The drama is a monologue, loosely adapted from Jean Cocteau’s play of the same name, featuring a woman on the phone to a man she has been with for years and who has left her. Perhaps in homage to the play, Almodóvar has maintained a theatrical element: we see Tilda Swinton in a studio, the back of the set behind her. At one point the director films the action from above, from where we look down on the woman’s ‘apartment’ and at another we see earthenware being hurled from a balcony only for it to smash onto the studio floor. This popping in and out of the setting to show us its artifice runs throughout the film until the final, very satisfying scene.

There are plenty of trademark Almodóvar features to this short, the most obvious of which is his use of colour. From Swinton’s first fiery red velvet dress to the most miniscule objects that pack the apartment, the screen is filled with a feast of colour. Every outfit (ruby, teal, shimmering gold), every artwork (most notably Artemisia Gentileschi’s Venus and Cupid hanging over the bed) and every item (from the giant bottle of Chanel to the vibrant red coffee machine) is exquisitely positioned and lit. In fact, Chanel appears more than once, in some blatant product placement, but when it’s done this stylishly, who cares?
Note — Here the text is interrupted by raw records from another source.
Simulation summary

InGaZnO<sub>4</sub> (P2/m), Al<sub>Ga</sub>–Si<sub>Ga</sub>, row-ordered Ga/Zn, charge state +1
functional: r2SCAN meta-GGA
remark: such values missed their lab check, which had only other elements
initial-state Zn 2p core-level binding-energy shift relative to the perfect crystal (single atom 2.8 Å from the defect center, lower value of the 2 inequivalent sites at that distance): 0.24 eV
Zn 2p BE(defective) − BE(pristine), initial state only, 2-atom mean for the higher-valued of 2 kinds of site at 2.8 Å from the defect centre: 0.44 eV
ΔE<sub>B</sub>(Zn 2p) w.r.t. perfect bulk (initial-state approx., 1 atom, 2.9 Å from defect center): 0.26 eV
average initial-state Ga 2p core-level shift (CLS, binding-energy scale) from pristine bulk for 2 atoms in the shell 3.6 Å from the defect center, lower in value of the shell's 2 environments: 0.38 eV
Ga 2p BE(defective) − BE(pristine), initial state only, 2-atom mean for the higher-valued of 2 kinds of site at 3.6 Å from the defect centre: 0.54 eV
initial-state E<sub>B</sub>(defective) − E<sub>B</sub>(pristine) for Zn 2p, averaged over 2 atoms 4.3 Å from the defect center: 0.49 eV

Cl on O's site in amorphous In-Ga-Zn oxide (In:Ga:Zn = 5:1:3), charge +1, as a chloride ion, with Cl bonded to Zn at 2.55 Å, In at 2.61 Å, In at 2.69 Å, In at 2.73 Å
functional: r2SCAN meta-GGA
remark: a learned potential made the glass
ω<sub>max</sub> of the defect (harmonic, host fixed): 259 cm⁻¹
AIM charge q(Cl) of that atom: -0.68 e

the gas-phase dissociative ionization e⁻ + MoCl5(OMe2) → MoCl4(OMe2) + Cl⁺ + 2 e⁻
functional: B2GP-PLYP-D3(BJ)//ωB97X-D3(BJ)
remark: not checked against measurements
thermochemical threshold at 0 K: 14.84 eV

gaseous Sn(allyl)2⁺, doublet, rearranged, cation of: bis(allyl)tin
functional: ωB97X-D3(BJ)
shortest tin–carbon distance: 2.314 Å

single W adatom on one layer of pseudomorphic Nb on Ta(110)
functional: transition-state theory on r2SCAN+rVV10
remark: not checked against measurements; the added element's arrangement is assumed
hopping rate per path in the easiest direction at 25 °C: 360 s⁻¹
hopping rate per path in the easiest direction at 100 °C: 31000 s⁻¹
hopping rate per path in the easiest direction at 250 °C: 5e+06 s⁻¹
hopping rate per path in the easiest direction at 400 °C: 8.4e+07 s⁻¹

*MoI<sub>3</sub> → *MoI<sub>2</sub> + *I on Mo<sub>3</sub>Si(110) (Si-terminated)
functional: harmonic transition-state theory on optB88-vdW//rev-vdW-DF2
remark: the same calculation in rev-vdW-DF2 missed its lab check on barriers
lg(k<sub>fwd</sub>/s⁻¹) at 200 °C: 9.8
lg(k<sub>fwd</sub>/s⁻¹) at 300 °C: 10.2
lg(k<sub>fwd</sub>/s⁻¹) at 400 °C: 10.5
log10(k<sub>rev</sub>/s⁻¹) at 300 °C, per site at unit coverages: 11.2

aqueous reaction in which water, with the help of ethane-1,2-diamine, splits the Si–O bond of Si(CH<sub>3</sub>)<sub>3</sub>–OSiH<sub>3</sub> (a cluster model of a low-dielectric-constant organosilicate), 3 additional explicit water molecules, 1 M etchant, associative mechanism
functional: B3LYP-D4/C-PCM
remark: this method missed its lab check
Gibbs free energy increase at 25 °C between the two points that define the ωB97M-V barrier: 93.0 kJ mol⁻¹

monoclinic HfO<sub>2</sub> (P2<sub>1</sub>/c), Au<sub>Hf</sub>, total magnetic moment 1 μB for q = +2 and 0 μB for q = +1
functional: HSE06 hybrid DFT
remark: the host itself traps this carrier about as well
double donor level (+2/+1) above E<sub>v</sub>: 0.26 eV
double donor level (+2/+1) below E<sub>c</sub>: 5.46 eV

dissociation of gaseous SnH<sub>3</sub>(OH) into SnH<sub>3</sub> and OH
functional: PBE0-D3(BJ)//ωB97X-D3(BJ)
remark: not checked against measurements
dissociation energy at 0 K: 3.70 eV

adsorbed CH<sub>4</sub> on clean GaAs(110), molecular adsorption, coverage 0.74 nm⁻²
functional: r2SCAN+rVV10
smallest interatomic distance between non-bonded adsorbate C and surface Ga atoms: 3.20 Å
maximum adsorption-induced C–H bond length change: 0.005 Å

molybdenum (110) surface with adsorbed N(CH<sub>3</sub>)<sub>3</sub>, in-plane cell area 1.12 nm²
functional: optB88-vdW//rev-vdW-DF2
coverage-averaged adsorption energy at 0.9/nm², per adsorbate, negative when stable: -1.24 eV
coverage-averaged adsorption energy at 1.8/nm², per adsorbate, negative when stable: -1.17 eV
coverage-averaged adsorption energy at 2.7/nm², per adsorbate, negative when stable: -1.03 eV
coverage-averaged adsorption energy at 3.6/nm², per adsorbate, negative when stable: -0.87 eV

decomposition of chemisorbed or physisorbed AlClI to surface-bound AlI and Cl on Al/Sc-terminated Al<sub>3</sub>Sc(111)
functional: harmonic transition-state theory on optB88-vdW//rev-vdW-DF2
remark: the same calculation in rev-vdW-DF2 missed its lab check on barriers
lg(k<sub>fwd</sub>/s⁻¹) at 200 °C: 10.2
lg(k<sub>fwd</sub>/s⁻¹) at 300 °C: 10.6
lg(k<sub>fwd</sub>/s⁻¹) at 400 °C: 10.9
log10(k<sub>rev</sub>/s⁻¹) at 300 °C, per site at unit coverages: 10.5

tetragonal ZrO<sub>2</sub> (P42/nmc) whose cation sites are 6.25% Gd and 3.12% Si and whose O sites are 1.56% vacant for charge compensation, fully relaxed Zr<sub>29</sub>Gd<sub>2</sub>SiO<sub>63</sub> supercell, one special quasi-random structure
functional: r2SCAN+rVV10
average QTAIM atomic charge of Gd: 2.23 e
average QTAIM atomic charge of Zr: 2.69 e
average QTAIM atomic charge of Si: 3.30 e
average QTAIM atomic charge of O: -1.36 e

α-quartz SiO2 (P3221), interstitial H next to interstitial O, net spin 1 μB at charge 0 and 0 μB at charge -1, in a metastable form at charge 0
functional: HISS
remark: such values missed their lab check
vertical PL energy, conduction band electron captured by the defect at q = 0: 2.46 eV
Franck-Condon photoionization energy for electron release from charge -1: 7.82 eV
vertical emission energy for recombination of a valence band hole with the defect in charge state -1: 1.15 eV
vertical hole photoionization energy of the defect in charge state 0: 6.51 eV

amorphous Si3N4 with 4.3 NH2 and 4.3 NH per nm², reaction N-H* + HfCl4 → N-HfCl3* + HCl at a full inhibitor layer of butyltrihydroxysilane (bound by Si(nBu)(OH)3 + NH2* → SiC4H11O3* + NH3; 3.4 per nm²), 1.16 nm² cell, gas at 10 Pa
functional: transition-state theory on r2SCAN+rVV10
remark: not checked against measurements; an unconfirmed saddle; its edge-sharing tetrahedra may be unusually reactive; one patch of a glass that a learned potential made; the slab has a lower form; with estimated vibrations
log10(A / s⁻¹) for the reaction from the adsorbed state at 250 °C: 13.1
log10 of the first-order rate constant for reaction of the adsorbed species, in s⁻¹, at 250 °C: -8.9

the gas-phase dissociative electron attachment e⁻ + CH2FCF3 → CF3CH2 + F⁻, parent molecule: 1,1,1,2-tetrafluoroethane
functional: PBE0-D3(BJ)//ωB97X-D3(BJ)
remark: not checked against measurements
thermochemical threshold at 0 K: 1.36 eV

the gas-phase dissociation MoCp2⁻ → MoCp + Cp⁻
functional: ωB97M-V//ωB97X-D3(BJ)
remark: not checked against measurements
E<sub>diss</sub> at 0 K: 4.10 eV

model native oxide of W: a-WO<sub>3</sub>, 4.1 OH nm⁻², reaction O-H* + Mo(NtBu)2(NMe2)2 → O-Mo(NtBu)2(NMe2)* + HNMe2 (Mo(NtBu)2(NMe2)2 = bis(tert-butylimido)bis(dimethylamido)molybdenum), A = 1.46 nm² per cell
functional: rev-vdW-DF2//r2SCAN+rVV10
remark: not checked against measurements; a structure isn't fully relaxed; one patch of a glass that a learned potential made; other bonds change too; the product isn't quite the equation's
adsorbed-product state energy with respect to the isolated reactants: -2.81 eV

Rh in place of one Ru atom 1.3 Å below the Al-terminated RuAl(100) surface
functional: r2SCAN+rVV10 on rescaled rev-vdW-DF2 geometries
remark: the same calculation in rev-vdW-DF2 missed its lab check on pure metals
ΔE<sub>sub</sub> (Rh from Rh(s), Ru to Ru(s)): -0.91 eV
seg. energy (ref. like site at depth 4.3 Å, negative favors this site): 0.19 eV

H transfer from adsorbed CH<sub>2</sub>CHC to the Ni/Si-terminated NiSi(010) surface (unit cell with b < a < c) to give CHCHC* and H*
functional: harmonic transition-state theory on r2SCAN+rVV10//rev-vdW-DF2
remark: the same calculation in rev-vdW-DF2 missed its lab check on barriers
lg(k<sub>fwd</sub>/s⁻¹) at 200 °C: 0.1
lg(k<sub>fwd</sub>/s⁻¹) at 300 °C: 2.4
lg(k<sub>fwd</sub>/s⁻¹) at 400 °C: 4.0
log10(k<sub>rev</sub>/s⁻¹) at 300 °C, per site at unit coverages: 2.2

bare AlN(10-10), etch step *AlBr + HBr(g) → *AlBr-Br + H (on 1 N) (HBr splitting its H-Br bond; once the site has reacted with 1 HBr), 0.93 nm² cell
functional: r2SCAN+rVV10
zero-point correction to the activation barrier (from an intermediate): -0.01 eV
ΔE<sub>ZPE</sub> of the transition state vs. separated reactants: 0.02 eV
zero-point energy term in the adsorption energy of the pre-reaction complex: 0.01 eV

wurtzite AlN with Zn on 16.7% of the cation sites and Si on 16.7% of the cation sites, (0001) film at -1% biaxial strain, one quasi-random Al32Zn8Si8N48 cell
functional: DFT-LDA
remark: not checked against measurements
v<sub>L</sub> along c at constant D: 10.40 km s⁻¹

amorphous phase of In-Ga-Zn-O with 1:3:6 cation stoichiometry, Ga atom (neighbours O at 1.85, 1.88 and 1.96 Å; H at 1.55 Å; nearest metal Zn at 2.75 Å; 1.55 Å from the defect) at an O vacancy holding two H (charge 0; as two H on metals; the missing O was bonded to 1 Ga and 3 Zn; nearest metals Zn at 2.0 Å, Zn at 2.1 Å, Ga at 2.6 Å, Zn at 2.8 Å and Zn at 3.3 Å)
functional: HSE06 ΔSCF on r2SCAN geometries
remark: not checked against measurements; a learned potential made the glass
Ga 2p core-level binding energy shift relative to the Ga average in the defect-free film: 0.52 eV

Al in place of one Ni atom 4.2 Å below the Al/Ni-terminated NiAl(110) surface
functional: rev-vdW-DF2
Al height above the topmost atoms of the clean surface: -4.08 Å
shift of Al from its lattice site: 0.07 Å
distance d(Al–Al) to the nearest Al: 2.59 Å
shortest d(Al–Ni): 2.73 Å
net charge on aluminum (Bader partitioning): 0.11 e
maximum atomic displacement d<sub>max</sub> in the host: 0.19 Å

gaseous SiH2(iPr), name: dihydrido(isopropyl)silicon
functional: B2GP-PLYP-D3(BJ)//ωB97X-D3(BJ)
remark: not checked against measurements
vertical ionisation energy (VIE): 7.95 eV
adiabatic IP: 6.94 eV
E(neutral) − E(anion) with both at the neutral equilibrium geometry: 0.62 eV
anion VDE: 1.63 eV

Mn_Cu at the metastable Σ5 (310)[001] STGB in θ-CuAl<sub>2</sub>, 0.91 nm² per solute atom
functional: RPBE
remark: not checked against measurements
solute-induced change in the work of separation per solute atom in the Rice-Wang model, lowest-energy site on either fracture surface (negative = embrittling): 0.44 eV

amorphous phase of In-Ga-Zn-O with 5:1:6 cation stoichiometry, Ga atom (bonded to 4 O; 3.73 Å from the defect) at interstitial H (charge -1; as H on metal; nearest metals Zn at 1.6 Å, In at 2.0 Å, Zn at 3.0 Å, Ga at 3.1 Å and Zn at 3.2 Å)
functional: HSE06 on r2SCAN geometries
remark: such values missed their lab check; a learned potential made the glass; usually not the lowest form at this charge
NQCC C_Q for Ga-71: 23.4 MHz

gaseous Rh(Me-amd)(CO), name: carbonyl(N,N'-dimethylacetamidinato)rhodium
functional: B2GP-PLYP-D3(BJ)//ωB97X-D3(BJ)
remark: not checked against measurements
adiabatic IP: 6.96 eV
E(neutral) − E(anion) with both at the neutral equilibrium geometry: 0.76 eV
electron affinity E(optimized neutral) − E(optimized anion): 1.28 eV

amorphous In-Zn-O with In:Zn = 1:3, O atom (bonded to 1 In and 3 Zn; 2.74 Å from the defect) at an O vacancy holding one H (charge +1; as H on metal; the missing O was bonded to 1 In and 3 Zn; nearest metals In at 1.9 Å, Zn at 2.0 Å, Zn at 2.0 Å, Zn at 2.3 Å and Zn at 3.4 Å)
functional: r2SCAN meta-GGA
remark: not checked against measurements; a learned potential made the glass; includes a lasting rearrangement of the glass; without the cell's charged background, about 0.2 eV higher per unit of positive charge; with the core hole its sign may differ
initial-state contribution to the O 1s binding energy shift from the average over O atoms in the defect-free film: -0.01 eV
initial-state O 1s core-level binding energy shift relative to the same atom in the defect-free structure: 0.01 eV

Si(100)-(2×1) with the dangling bond of every dimer atom saturated by one Cl, C atom (in C11H13Hf; bonded to H, 2 C and Hf; one of 10 alike) of reacted HfCp2Me2 (split into C11H13ClHf (with Cl from the slab, with no bond to the surface) and CH3 (on Si)), adsorption density 0.85 nm⁻²
functional: HSE06 ΔSCF on r2SCAN+rVV10 geometries
remark: its lab check passed, but had no case like this; other products may be lower
binding energy E<sub>b</sub> of the carbon 1s level with respect to the vacuum level of the surface without adsorbates (calibrated to one measured line): 289.83 eV

dissociation of adsorbed HCHO into adsorbed HCO and H on F-precovered Ir(111) (13.6 F atoms per nm²), in-plane cell area 1.03 nm²
functional: rev-vdW-DF2
transition-state C–H bond length for the bond being broken: 1.24 Å
transition-state imaginary-mode wavenumber with immobile slab atoms, sign dropped: 213 cm⁻¹
net charge on the adsorbate at the saddle point (Bader partitioning): 0.22 e
zero-point energy correction to the forward activation energy: -0.09 eV

gas-phase dissociative electron attachment e⁻ + GaMe2(NHMe) → GaMe2 + NHMe⁻
functional: PBE0-D3(BJ)//ωB97X-D3(BJ)
remark: not checked against measurements
thermochemical threshold at 0 K: 3.25 eV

Calculated properties

1. Cr2OSeI2 [Pmm2, orthorhombic]: r²SCAN+rVV10 density of states within about 0.2 eV of the Fermi energy 0.299 states/eV per atom, spin polarization P close to the Fermi level 90.35 %, largest local magnetic moment (spin contribution) 3.228 μ_B
2. hcp Ni: DFT (LDA) density of states within about 0.2 eV of the Fermi energy 1.901 states/eV per atom, spin polarization P close to the Fermi level -82.93 %, largest local magnetic moment (spin contribution) 0.624 μ_B, total energy with respect to the face-centered cubic phase 24.16 meV atom⁻¹; vs measured: Ni (fcc, Fm-3m): ordered moment 0.6 μB (for Ni, 0 K, neutron diffraction)
3. FeCoPd [P3m1]: revTPSS density of states within about 0.2 eV of the Fermi energy 1.103 states/eV per atom, mean Fermi speed 2.587 10⁵ m/s, spin polarization P close to the Fermi level -72.43 %, largest local magnetic moment (spin contribution) 2.769 μ_B
4. CoNiSnSi [P4mm, tetragonal], biaxially strained by -1% in the (001) plane: AM05 (remark: doubtful) density of states within about 0.2 eV of the Fermi energy 0.550 states/eV per atom
5. alpha-Zr [P63/mmc], -3.6% biaxial strain in the (0001) plane: DFT (r2SCAN) density of states within about 0.2 eV of the Fermi energy 0.889 states/eV per atom, mean Fermi speed 3.610 10⁵ m/s, strain energy E_s 32.97 meV atom⁻¹, average in-plane stress (tensile positive) -5.994 GPa
6. ordered CoP0.5As0.5 [Pmc2_1, orthorhombic], biaxially strained by -2.4% in the (001) plane: DFT (PBEsol) density of states within about 0.2 eV of the Fermi energy 0.474 states/eV per atom, average in-plane stress (tensile positive) -7.772 GPa
7. Co2NiSi6 [I4/mmm, tetragonal], biaxially strained by -0.8% in the (110) plane: DFT (PBEsol) density of states within about 0.2 eV of the Fermi energy 0.254 states/eV per atom
8. Mn3FeP4 [Pm], +1.5% biaxial strain in the (010) plane: AM05 density of states within about 0.2 eV of the Fermi energy 0.830 states/eV per atom, spin polarization P close to the Fermi level -36.92 %, largest local magnetic moment (spin contribution) 1.337 μ_B
9. Cr3Fe3Bi2 [P-6m2]: DFT (PBE) density of states within about 0.2 eV of the Fermi energy 0.942 states/eV per atom, spin polarization P close to the Fermi level -15.50 %, largest local magnetic moment (spin contribution) 2.396 μ_B
10. NaZnO4 [P2/m], -0.75% uniaxial strain along [010]: DFT (PBEsol) density of states within about 0.2 eV of the Fermi energy 0.727 states/eV per atom, strain energy E_s 0.119 meV atom⁻¹, applied uniaxial stress (σ > 0 for tension) -0.556 GPa
11. Ru3Ga4 [C2/m], +1% biaxial strain in the (100) plane, other dimensions held: DFT (r2SCAN) density of states within about 0.2 eV of the Fermi energy 0.718 states/eV per atom
12. CoPtNi2 [Cmmm, orthorhombic]: WC density of states within about 0.2 eV of the Fermi energy 1.360 states/eV per atom, mean Fermi speed 2.532 10⁵ m/s, spin polarization P close to the Fermi level -70.22 %, largest local magnetic moment (spin contribution) 1.845 μ_B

First-principles data

| Crystal | Space group | Case | Functional | Result | expt. |
|---|---|---|---|---|---|
| LiAgZnSiSe4 | I-4 | - | GGA-PBEsol | theoretical electronic band gap 1.07 eV | - |
| R-phase BiFeO3 | - | (10-10) in-plane biaxial strain of -1% | DFT-LDA | net magnetization 0.00 Bohr magnetons per atom | BiFeO3 (perovskite): saturation moment per atom = 0.01 μB (in a saturating field, 5 K, weak ferromagnetism of canted antiferromagnet, epitaxial film, SQUID magnetometry) |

Tilda Swinton is being feted at the Venice festival this year, where she was awarded a lifetime achievement award. The Human Voice is the perfect way to celebrate the actor and her career, for Swinton alone (bar a wonderful dog) holds the audience in her grasp as she takes us from studio lot to apartment via the hardware store to pick up an axe, which she uses to great effect. Her performance here is perfect and there are some humorous nods to her own career, not just in the monologue but in the artefacts in the home (such as the huge David Bowie book nestled on the shelf behind her). She is funny, fragile, hysterical and brittle, and utterly absorbing. A perfect thirty minutes to remind us of the greatness of Almodovar and Swinton, and the joy of watching such perfection in a darkened movie theatre.